‘Con­sis­tent’ veteran Jones play­ing last year for Braves

The Washington Times Daily - - Sports - BY PAUL NEWBERRY

Flanked by his fam­ily, his for­mer man­ager and a group of teammates he hates to leave be­hind, Chip­per Jones choked up a bit and de­liv­ered the news that’s been loom­ing for years: It’s time to call it a ca­reer. This time, he means it. With his 40th birth­day ap­proach­ing and a long string of in­juries slow­ing him down, Jones an­nounced Thurs­day he will re­tire af­ter one more sea­son as the At­lanta Braves’ third base­man.

“I have ful­filled ev­ery­thing,” Jones said dur­ing a news con­fer­ence at the team’s spring train­ing sta­dium in Kis­sim­mee, Fla. “There’s noth­ing left for me to do.”

Jones, who has spent his en­tire 18year ca­reer with At­lanta, ac­tu­ally planned to re­tire af­ter the 2010 sea­son, only to change his mind. As he bat­tled leg is­sues this spring, he openly won­dered if he’d be able to make it through the sea­son.

So, he’ll give it one more year with the Braves, then be­come a full-time dad to his three chil­dren.

He praised the Braves or­ga­ni­za­tion, call­ing Bobby Cox “the great­est man­ager any of us will ever know,” thanked team ex­ec­u­tives John Schuer­holz and Frank Wren for build­ing a peren­nial win­ner and fought back tears as he turned to his teammates.

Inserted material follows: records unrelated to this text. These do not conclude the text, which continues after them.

Relaxed crystal structures

Cu3SnO4 (C2/m), relaxed in r2SCAN+rVV10:
{"group": "C2/m", "cell": {"a": 11.898, "b": 3.058, "c": 5.717, "beta": 107.33}, "sites": [["Cu", "2a", 0, 0, 0], ["Cu", "4i", 0.2647, 0, 0.7126], ["Sn", "2d", 0, 0.5, 0.5], ["O", "4i", 0.1065, 0, 0.6804], ["O", "4i", 0.4253, 0, 0.7855]]}

Cu3SnO4 (P-1), relaxed in r2SCAN+rVV10:
{"group": "P-1", "cell": {"a": 6.894, "b": 6.374, "c": 5.336, "alpha": 92.76, "beta": 107.04, "gamma": 61.09}, "sites": [["Cu", "2i", -0.0028, 0.1253, 0.2411], ["Sn", "2i", -0.0008, 0.6356, 0.2539], ["Cu", "2i", 0.4919, 0.8739, 0.7314], ["Cu", "2i", 0.5074, 0.3688, 0.7582], ["O", "2i", 0.1792, 0.0482, 0.6146], ["O", "2i", 0.184, 0.5267, 0.6528], ["O", "2i", 0.1725, 0.7866, 0.1409], ["O", "2i", 0.193, 0.305, 0.1372]]}

Cu3SnO4 (P1), relaxed in r2SCAN+rVV10:
{"group": "P1", "cell": {"a": 4.721, "b": 3.244, "c": 60.045, "alpha": 90.53, "beta": 90.6, "gamma": 90.31}, "sites": [["Sn", "1a", 0, 0, 0], ["Sn", "1a", 0.5113, 0.5085, 0.0388], ["Sn", "1a", 0.0144, 0.0155, 0.0781], ["Sn", "1a", 0.5206, 0.5222, 0.1174], ["Sn", "1a", 0.0254, 0.0291, 0.1567], ["Sn", "1a", 0.5308, 0.5359, 0.196], ["Sn", "1a", 0.0358, 0.0428, 0.2353], ["Sn", "1a", 0.5413, 0.5497, 0.2746], ["Sn", "1a", 0.0461, 0.0566, 0.3139], ["Sn", "1a", 0.5533, 0.564, 0.3533], ["O", "1a", 0.8356, 0.5049, 0.0166], ["O", "1a", 0.3312, 0.0053, 0.0221], ["O", "1a", 0.6973, 0.012, 0.0546], ["O", "1a", 0.2005, 0.5132, 0.0622], ["O", "1a", 0.8264, 0.5175, 0.0935], ["O", "1a", 0.3274, 0.019, 0.1018], ["O", "1a", 0.7152, 0.0255, 0.1326], ["O", "1a", 0.2158, 0.527, 0.1412], ["O", "1a", 0.8337, 0.5311, 0.1718], ["O", "1a", 0.3357, 0.0327, 0.1806], ["O", "1a", 0.727, 0.0392, 0.2111], ["O", "1a", 0.2273, 0.5407, 0.22], ["O", "1a", 0.8434, 0.5448, 0.2504], ["O", "1a", 0.3453, 0.0464, 0.2593], ["O", "1a", 0.7384, 0.0529, 0.2897], ["O", "1a", 0.2394, 0.5545, 0.2987], ["O", "1a", 0.8515, 0.5589, 0.3289], ["O", "1a", 0.3492, 0.0598, 0.3384], ["O", "1a", 0.7431, 0.0717, 0.3691], ["O", "1a", 0.2677, 0.5645, 0.38], ["O", "1a", 0.883, -0.1858, 0.4147], ["O", "1a", 0.4022, 0.3539, 0.4539], ["O", "1a", 0.907, -0.1389, 0.4929], ["O", "1a", 0.4124, 0.3684, 0.5316], ["O", "1a", 0.9175, -0.1245, 0.5707], ["O", "1a", 0.4227, 0.3823, 0.6094], ["O", "1a", 0.9278, -0.1108, 0.6485], ["O", "1a", 0.4328, 0.3955, 0.6872], ["O", "1a", 0.9369, -0.0955, 0.7263], ["O", "1a", 0.436, 0.3994, 0.7647], ["O", "1a", 0.3987, 0.5064, 0.8077], ["O", "1a", 0.8992, -0.0139, 0.8056], ["O", "1a", 0.3447, 0.392, 0.8498], ["O", "1a", 0.8455, 0.8965, 0.8493], ["O", "1a", 0.2957, 0.5073, 0.8926], ["O", "1a", 0.7948, 0.0076, 0.8925], ["O", "1a", 0.2457, 0.4165, 0.9359], ["O", "1a", 0.7374, 0.8876, 0.9351], ["O", "1a", 0.6883, 0.06, 0.9767], ["O", "1a", 0.1702, 0.5131, 0.9808], ["Cu", "1a", 0.5373, 0.6264, 0.4024], ["Cu", "1a", 1.0627, 0.1128, 0.3905], ["Cu", "1a", 0.662, 0.0962, 0.4353], ["Cu", "1a", 1.1448, 0.5901, 0.4341], ["Cu", "1a", 0.6522, 0.6083, 0.4735], ["Cu", "1a", 1.1519, 0.1062, 0.4731], ["Cu", "1a", 0.6606, 0.1148, 0.5123], ["Cu", "1a", 1.1604, 0.6146, 0.5122], ["Cu", "1a", 0.6647, 0.6219, 0.5512], ["Cu", "1a", 1.1646, 0.122, 0.5511], ["Cu", "1a", 0.6702, 0.1287, 0.5901], ["Cu", "1a", 1.1702, 0.629, 0.59], ["Cu", "1a", 0.6753, 0.6355, 0.629], ["Cu", "1a", 1.1752, 0.136, 0.6289], ["Cu", "1a", 0.6803, 0.142, 0.6679], ["Cu", "1a", 1.1804, 0.6429, 0.6679], ["Cu", "1a", 0.6858, 0.6492, 0.7067], ["Cu", "1a", 1.1838, 0.1505, 0.7067], ["Cu", "1a", 0.6877, 0.1509, 0.7458], ["Cu", "1a", 1.1886, 0.6579, 0.7457], ["Cu", "1a", 0.6753, 0.6969, 0.7853], ["Cu", "1a", 1.1518, 0.1955, 0.7849], ["Cu", "1a", 0.622, 0.1955, 0.8279], ["Cu", "1a", 1.121, 0.6948, 0.8282], ["Cu", "1a", 0.5721, 0.6999, 0.871], ["Cu", "1a", 1.0687, 0.201, 0.8711], ["Cu", "1a", 0.5168, 0.2008, 0.9142], ["Cu", "1a", 1.0203, 0.7089, 0.9139], ["Cu", "1a", 0.4753, 0.6864, 0.9589], ["Cu", "1a", 0.9528, 0.2423, 0.9552]]}

Cu3SnO4 (Pnnm), relaxed in r2SCAN+rVV10:
{"group": "Pnnm", "cell": {"a": 11.395, "b": 5.648, "c": 3.068}, "sites": [["Cu", "2a", 0, 0, 0], ["Sn", "2d", 0, 0.5, 0.5], ["Cu", "4g", 0.2634, 0.6409, 0], ["O", "4g", 0.1036, 0.6204, 0], ["O", "4g", 0.4229, 0.6667, 0]]}

Cu3SnO4 (P21/c), relaxed in r2SCAN+rVV10:
{"group": "P2_1/n", "cell": {"a": 3.161, "b": 4.783, "c": 24.44, "beta": 89.6}, "sites": [["Cu", "2a", 0, 0, 0], ["Cu", "2d", 0.5, 0.5, 0], ["Cu", "4e", 0.0385, 0.3916, 0.9194], ["Cu", "4e", 0.5247, 0.9064, 0.8911], ["Sn", "4e", -0.0025, 0.3954, 0.7987], ["O", "4e", 0.4983, 0.5881, 0.8374], ["O", "4e", -0.0107, 0.1176, 0.8664], ["O", "4e", 0.2069, 0.7323, 0.9508], ["O", "4e", 0.4986, 0.1835, 0.7635]]}

Cu2O (Pn-3m), no spin, relaxed in r2SCAN+rVV10:
{"group": "Pn-3m", "origin": 1, "cell": {"a": 4.229}, "sites": [["O", "2a", 0, 0, 0], ["Cu", "4b", 0.25, 0.25, 0.25]]}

“I’ve been think­ing about this and the rea­son I stayed around is you guys,” Jones said. “I played on teams where club­house co­he­sion wasn’t there. That never hap­pened with you guys.”

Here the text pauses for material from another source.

Relaxed structures: CoAg2Al2

Films of CoAg2Al2 with (11-20) faces were cut to different thicknesses. Each has the bulk's composition, and bare surfaces. The in-plane lattice was held at the bulk's, and all atoms relaxed.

Around base­ball, Jones was praised for his long, con­sis­tent ca­reer, which in­cluded the NL MVP award in 1999, an NL bat­ting ti­tle in 2008 and seven Al­lS­tar games.

Mets third base­man David Wright grew up want­ing to be like Jones.

“He’s been so con­sis­tent, so good for so long,” Wright said. “It’s go­ing be a lit­tle odd look­ing across there and not see­ing Chip­per in uni­form, that’s for sure.”

New York Yan­kees short­stop Derek Jeter, whose 17-year stint with one team is sur­passed only by Jones among ac­tive play­ers, has al­ways been im­pressed by the way the At­lanta player car­ries him­self: a wad of to­bacco in his jaw, a bat­ting glove al­ways dan­gling out of his back pocket when he took the field.

“He just looks like a ballplayer, you know? His ac­tions, his man­ner­isms, ev­ery­thing he does,” Jeter said. ... He’s a Hall of Famer, for sure.”

No mat­ter what hap­pens in his final sea­son, Jones will go down as one of the game’s great­est switch-hit­ters, a guy who could hit for av­er­age (.304 in his ca­reer) and power (454 homers and 1,561 RBIS).